The voice behind Blackalicious blazes on
Don't let money change ya. That's the message of "Deception," arguably the most well-known and anthemic track by Bay Area duo Blackalicious. It's also a creed the group's vastly skilled, tongue-twisting MC Gift of Gab (née Timothy Parker) seems to have taken to heart. After releasing its three full-length albums—all critically acclaimed—between 1999 and 2005 and developing a widespread following, Blackalicious went on hiatus and hasn't released an album since. Sure, Gab and DJ/producer Chief Xcel have put out a flurry of solo and side projects, but why leave behind something so fresh in its prime? Gab spoke to the Alibi about it in advance of playing in Albuquerque on Wednesday, Feb. 29. He’s headlining a show with several local DJs in celebration of the ninth anniversary of Vinyl & Verses, the free Wednesday night hip-hop series at Burt's Tiki Lounge.
Why after all of Blackalicious' success did you branch off into a solo career?
Me and [DJ Xcel] have actually been a group since 1988. We hooked up in high school, so we've been a group for a long time, and it just came to a point. ... I think the best thing you can do as an artist is work with other people. It's kind of like traveling—you might love your home and where you're at, but it's nothing like going to visit a city you've never been to, because you just get different energy from it, you get a different vibe from it.
What are you listening to?
I like Tyler, The Creator. I like everything Kanye does. Some people disagree with me, but I like everything Kanye does. I'm looking forward to the new Q-Tip album, The Last Zulu. I love Lil' Wayne. It's a lot of influences. I listen to everybody, man.
That's interesting that you mention Tyler, because while you've been heralded for your positivity, he's gotten a lot of backlash for the homophobic and sexist elements in his lyrics.
I think he does it on purpose, though. I think he's a son of Eminem. Or you could even say a son of “Chappelle’s Show," or a son of "Family Guy." These are all shows that came out in the ’90s where the humor aspect was: Let's cross this line on purpose, and offend people, with the intent of crossing this line on purpose and offending people.
But what do you think crossing those lines achieves from a hip-hop perspective?

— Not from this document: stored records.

| 41.0 | A | 0.0629 | 0.107 | -0.0214 | 0.0265 |
| 41.5 | A | 0.0518 | 0.389 | 0.0279 | 0.0973 |
| 42.0 | A | 0.1296 | 0.688 | 0.0258 | 0.4132 |
| 42.8 | A | 0.0680 | 0.189 | -0.0142 | 0.0392 |
| 43.7 | A | 0.0306 | 0.398 | -0.0032 | 0.0490 |
| 44.2 | A | 0.1019 | 0.202 | 0.0108 | 0.0736 |
| 44.4 | A | 0.0496 | 0.294 | 0.0458 | 0.0458 |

I think that hip-hop can be anything and that art doesn't have to be positive. If you listen to groups like N.W.A., Compton's Most Wanted—that was, in my opinion, great music. But you've got a lot of people that are going, Oh, this is negative, this is promoting the negativity. Nah, but it was honest. It was what they were going through and what they saw in their communities. And that's the thing: People look at it like positive hip-hop vs. negative hip-hop. Music and art doesn't have to be right. It just has to be an honest reflection of what that individual is experiencing.
So how do you feel about the term "conscious hip-hop”?
I think it's just another term. It's cool, because I guess you could say that that's what it is, but it goes back to what I was saying, that back in the days N.W.A., Slick Rick, Public Enemy and Boogie Down Productions—who all basically said different things—but you could have them all on the same tour. But since you've had "gangster rap," you've had "backpack rap," now everything has to be categorized.
Where do you personally draw a line between mainstream and underground, commercialism and integrity?
If you're listening to a lot of Prince and want to do a pop record, do a pop record. I say be honest and do the type of music you want to do, and make the kind of records that you want to hear.
You opened for KRS-One in Albuquerque a few years back. What are your general impressions of New Mexico?
Fuckin' crazy! No, I'm just playin'. [Laughs.] It's got a lot of energy, especially Albuquerque. It's like, people talk about New York like people in New York are in your face. No—people in Albuquerque are in your face-type people! That's real. Every time I've gone out there I've gotten that vibe. It's a fun town. Anyone will talk to you. They will start talking to you like they've known you for years. It's crazy, not in a bad way, though, it's a cool way. ... Especially cab drivers. You get in a cab and a cab driver will just start telling you all of his personal business ... I love it, though, I love the energy of Albuquerque.
When can we expect another Blackalicious album?
We're working on the next Blackalicious album right now. It's crazy—my record will be out March 26 and the Blackalicious record won't be that far after that. It will be late this year / early next year.
If you could reanimate and collaborate with one dead musical genius, who would it be?
What would you do with him?
Some sort of hip-hop, “Trenchtown Rock” thing. Just ’cause when I listen to him it's like I'm listening to the scriptures. His stuff was, like, really from the soul.